Dual unitaries as maximizers of the distance to local product gates

Abstract

TThe problem of finding the resource free, closest local unitary, to any bipartite unitary gate $U$ is addressed. Previously discussed as a measure of nonlocality, the distance $K_D(U)$ to the nearest product unitary has implications for circuit complexity and related quantities. Dual unitaries, currently of great interest in models of complex quantum many-body systems, are shown to have a preferred role as these are maximally and equally away from the set of local unitaries.

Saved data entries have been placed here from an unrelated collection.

Calculated properties

At the r²SCAN+SOC level, BaAg2As2 (I4/mmm) shows a heat of formation of -0.58 eV atom⁻¹.
At the PET-OMat-S (machine-learned potential) level, GaAl3N3As (Amm2, No. 38) shows a heat of formation of -0.69 eV atom⁻¹.
According to GGA-PBEsol, Al2Te3 (Cc) (at 0.5 GPa) has a volume of 30.5 Å³ per atom.
At the BEEF-vdW level, MgHg4S4Se (R3m, No. 160) (+1.6% biaxial strain in the (0001) plane) shows a volume of 28.2 Å³ per atom.
At the SOGGA level, In3GaPSb3 (Pm, No. 6) shows a heat of formation of -0.02 eV atom⁻¹.
At the MACE-MPA-0 (machine-learned potential) level, NaK3S2 (P-4m2) shows an elastic stiffness c44 of 4.78 GPa, a Poisson's ratio (Hill) of 0.298, an isotropic aggregate VP of 3.919 km s⁻¹, a polycrystalline shear wave velocity of 2.103 km s⁻¹ and an elastic Debye temperature θD of 220.2 K.
At the r²SCAN level, Lu4CS2 (Cmmm, No. 65) shows an intrinsic resistivity at 300 K of 28.0 μΩ·cm.
According to PET-OMat-S (machine-learned potential), Mg2RhAl3 (P6_3/mmc, No. 194) has a volume of 17.0 Å³ per atom.
According to GGA-PBEsol, Cs2Ag2TiTe4 (C222) has a bulk modulus K of 22 GPa.
According to r²SCAN-L, CuPt2Si (C2/m, No. 12) (remark: doubtful: it includes the strain energy of another functional's geometry) has a heat of formation of -0.33 eV atom⁻¹.
According to r²SCAN, Zr3GeO8 (P-43m, No. 215) (remark: without LO-TO splitting) has a highest phonon wavenumber at q = 0 (without LO–TO splitting) of 755 1/cm.
According to QSGW, Na2InGaH4 (Amm2, No. 38) (+2.4% uniaxial strain along [001]) has a calculated minimum direct band gap of 2.273 eV.
At the SevenNet-l3i5 (machine-learned potential) level, Fe7Pd (R-3m, No. 166) shows a lowest optical-branch frequency at the BZ center (negative for an imaginary mode) of 101.0 1/cm.
At the TASK level, BaSrCaAs2 (Cmc2_1, No. 36) shows a conduction-band effective mass of 0.46 m₀.
According to GGA-PBEsol, RaS2 (C2/c, No. 15) (+1.6% biaxial strain in the (001) plane, other dimensions held) (remark: without LO-TO splitting) has a highest phonon wavenumber at q = 0 (without LO–TO splitting) of 456 1/cm.
At the PBEsol+D3 level, BiAlF6 (R-3, No. 148) (at 8 GPa) shows a calculated minimum direct band gap of 5.093 eV.
According to r²SCAN, Pb4SnTe5 (C2/m, No. 12) has a volume of 34.4 Å³ per atom.
According to LAK, ZrCoNiSi2 (I-4m2, No. 119) (+2% uniaxial strain along [001]) has a near-Fermi-level density of states (DOS, window half-width ≈ 0.2 eV) of 0.366 states/eV per atom, a near-EF spin polarization of 8.51 % and a highest spin moment of any atom of 1.177 μB.
According to HISS+SOC, HfZrMo2 (P4/mmm, No. 123) (on the lattice of HfTaMo2) has a calculated band-gap energy of 0.00 eV.
According to GGA-PBEsol, Y10PN (P2/m, No. 10) (+2% biaxial strain in the (001) plane) has a volume of 28.5 Å³ per atom.
At the GFN1-xTB (tight binding) level, Ga3InP3Sb (Amm2) shows a lowest optical-branch frequency at the BZ center (negative for an imaginary mode) of 38.09 1/cm.
According to TPSS, SnGe3 (P-4m2, No. 115) (+1% biaxial strain in the (001) plane, other dimensions held) has a near-Fermi-level density of states (DOS, window half-width ≈ 0.2 eV) of 0.071 states/eV per atom, a strain-induced change in total energy of 2.043 meV/atom and an avg. in-plane stress (+ = tension) of 1.171 GPa.
At the GGA-PBEsol level, 3C-AlN shows a maximum phonon frequency at Γ (simulation cell) of 702.5 1/cm.
According to MS-PBEl, Nb3SeO8 (C2/m, No. 12) has a near-Fermi-level density of states (DOS, window half-width ≈ 0.4 eV) of 0.557 states/eV per atom.
According to r²SCAN, KAl2BiO6 (R3, No. 146) (at 8 GPa) (remark: doubtful) has an orientationally averaged electronic relative permittivity εr,∞ of 5.290 and a polarization-averaged long-wavelength refractive index of 2.300.
According to r²SCAN, AlPbO3 (P-31m, No. 162) (-0.5% uniaxial strain along [11-20]) has a volume of 14.9 Å³ per atom.
At the SevenNet-l3i5 (machine-learned potential) level, SrCo2Al3 (P6/mmm, No. 191) shows a volume of 17.2 Å³ per atom.
At the r²SCAN level, AuCuGa2Te4 (I-42m) shows a D_calc of 6.585 g/cm3, an average distance from each atom to its closest neighbor of 2.604 angstrom, a cell length a of 6.109 angstrom, a lattice constant c of 12.30 angstrom and an average nearest-neighbor distance at the 4-coordinate Ga site of 2.671 angstrom.
According to r²SCAN, Ca2N2F (C2/c, No. 15) (+2% biaxial strain in the (001) plane, other dimensions held) has an average distance from each atom to its closest neighbor of 1.930 angstrom, a shortest N–neighbor distance in the first coordination shell of 1.330 angstrom and a longest N–neighbour distance in the first coordination sphere of 1.330 angstrom.
According to DFT-LDA, NbAl2Mn3 (P4/mmm, No. 123) (on the lattice of HfAl2Mn3) (remark: doubtful: it relaxed to a cell whose proportions differ from the given one's by over 8%) has a calculated band-gap energy of 0.00 eV.
At the PET-MAD-S 1.6+D3(BJ) (machine-learned potential) level, AgAuIn2Te4 (Fmm2) shows a Hill-averaged shear modulus GH of 12.61 GPa, a modulus of elasticity (Hill average) of 31.53 GPa, a maximum phonon frequency at Γ (simulation cell) of 207.6 1/cm, an E_mix (ref. AuInTe2 and AgInTe2, both I-42m) of -2.594 meV/atom, a Poisson's ratio (Hill) of 0.250 and an isotropic aggregate VP of 2.393 km s⁻¹.
According to MACE-MPA-0 (machine-learned potential), Zn2Hf2SO5 (P1, No. 1) has a bulk modulus K of 150 GPa.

This is proved here for the case of qubits and we present strong numerical and analytical evidence that it is true in general. An analytical evaluation of $K_D(U)$ is presented for general two-qubit gates. For arbitrary local dimensions, that $K_D(U)$ is largest for dual unitaries, is substantiated by its analytical evaluations for an important family of dual-unitary and for certain non-dual gates. A closely allied result concerns, for any bipartite unitary, the existence of a pair of maximally entangled states that it connects. We give efficient numerical algorithms to find such states and to find $K_D(U)$ in general.

Figures (5)

• Figure 1: A caricature of the geometry of $K_D(U)$. For a given bipartite unitary operator, the projection to the subset of local unitary products is found, and the distance is calculated.
• Figure 2: The distance to local gates, $K_D(U)$, plotted as a color map in the space of entangling properties of the gate. We observe that the highest values are attained on the dual-unitary boundary line.
• Figure 3: UBB demonstrated for a sample of random bipartite unitaries $V$ with $d=3$. The inset shows the approach to the maximum entropy $2/3$ via the difference $\Delta_n=2/3-(1-\tr\rho_n^2)$.
• Figure 4: $K_D(U)$ obtained from the algorithm vs the corresponding analytical lower bound $K_D^*(U)$. This is displayed for random unitaries from CUE of size $d^2=9$, and random unitaries in the neighborhood of dual unitaries (also magnified in the inset), number of samples taken in each case is $10^3$. The horizontal solid line is at $K_D^2(U)=K_D^{*2}=12$, and the dashed line is the equality $K_D^2(U)=K_D^{*2}$.
• Figure 5: $K_D(U)$ obtained from the algorithm vs the corresponding analytical lower bound $K_D^*(U)$. This is displayed for random diagonal unitaries of size $d^2=9$, and random unitaries in the neighborhood of $\mathcal{D}_H$ (also magnified in the inset), number of samples taken in each case is $10^3$. The horizontal solid line is at $K_D^{2}(\mathcal{D}_H)=18-9\sqrt{3}\approx 7.6$, and the dashed line is the equality $K_D^2(U)=K_D^{*2}$.